List every date and time that the email thread about belief and truth gives for a quoted message, together with the name of the person who wrote it, in the order in which they appear.

## Passage provided
________
John,
What do you mean by "there is no ideally correct case"?
I can understand if you sincerely doubt about elementary arithmetic,
though. In that case the term research lost his meaning, and we get a
completely instrumentalist conception of science. We get the type of
relativism used by my opponents i Brussels and Paris, that is
philosophers who asserted that truth = power, and who illustrated it
by rejecting my thesis while admitting not having seen any flaws. One
said to me simply: "we have the money". Those are cynical people who
vindicate corruption, simply.
We don't know the truth, but to make sense of research we need some
faith in it.
Bruno
On 21 Feb 2013, at 22:00, John Mikes wrote:
(I THINK: Brent):
But then, according to you, if they happen to be true they are
knowledge.
(I THINK: Bruno):
Yes, but "we" can't know that.
(again I THINK Brent:)
I'd say it's the other way around, scientists have no beliefs, only
hypotheses.
(again I THINK Bruno:) I define "belief" by "hypothesis" or
"derived from hypotheses". That's why in the ideally correct case,
belief = provable. This works because provable does not entail truth.
JM: There is NO ideally correct case. I define 'belief' as being
possibly based on hearsay as well (religious etc.)
(May I refer to my 2000 essay: Science - Religion, several times
quoted on these pages).
JM
On Thu, Feb 21, 2013 at 5:58 AM, Bruno Marchal <marc...@ulb.ac.be>
wrote:
On 20 Feb 2013, at 21:15, meekerdb wrote:
On 2/20/2013 8:02 AM, Bruno Marchal wrote:
Hi John,
On 19 Feb 2013, at 23:28, John Mikes wrote:
Craig, it seems we engaged in a fruitful discussion- thank you.
I want to reflect to a few concepts only from it to clarify MY
stance.
________
## Source material
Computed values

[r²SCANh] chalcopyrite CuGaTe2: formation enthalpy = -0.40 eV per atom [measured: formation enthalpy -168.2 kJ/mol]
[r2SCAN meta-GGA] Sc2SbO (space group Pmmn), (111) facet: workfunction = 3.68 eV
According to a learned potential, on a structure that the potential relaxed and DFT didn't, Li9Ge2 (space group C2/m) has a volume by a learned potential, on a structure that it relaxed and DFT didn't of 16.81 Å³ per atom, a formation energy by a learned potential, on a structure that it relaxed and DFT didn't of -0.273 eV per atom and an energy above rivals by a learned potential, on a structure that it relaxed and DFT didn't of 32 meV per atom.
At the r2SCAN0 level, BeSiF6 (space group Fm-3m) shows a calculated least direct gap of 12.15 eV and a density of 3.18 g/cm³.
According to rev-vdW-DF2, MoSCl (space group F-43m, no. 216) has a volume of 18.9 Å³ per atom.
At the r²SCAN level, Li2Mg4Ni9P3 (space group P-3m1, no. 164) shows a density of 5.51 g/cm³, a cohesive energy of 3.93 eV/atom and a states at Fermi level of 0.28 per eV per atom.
________
## Answer to the exercise
- 21 Feb 2013, at 22:00: John Mikes
- Thu, Feb 21, 2013 at 5:58 AM: Bruno Marchal
- 20 Feb 2013, at 21:15: meekerdb
- 2/20/2013 8:02 AM: Bruno Marchal
- 19 Feb 2013, at 23:28: John Mikes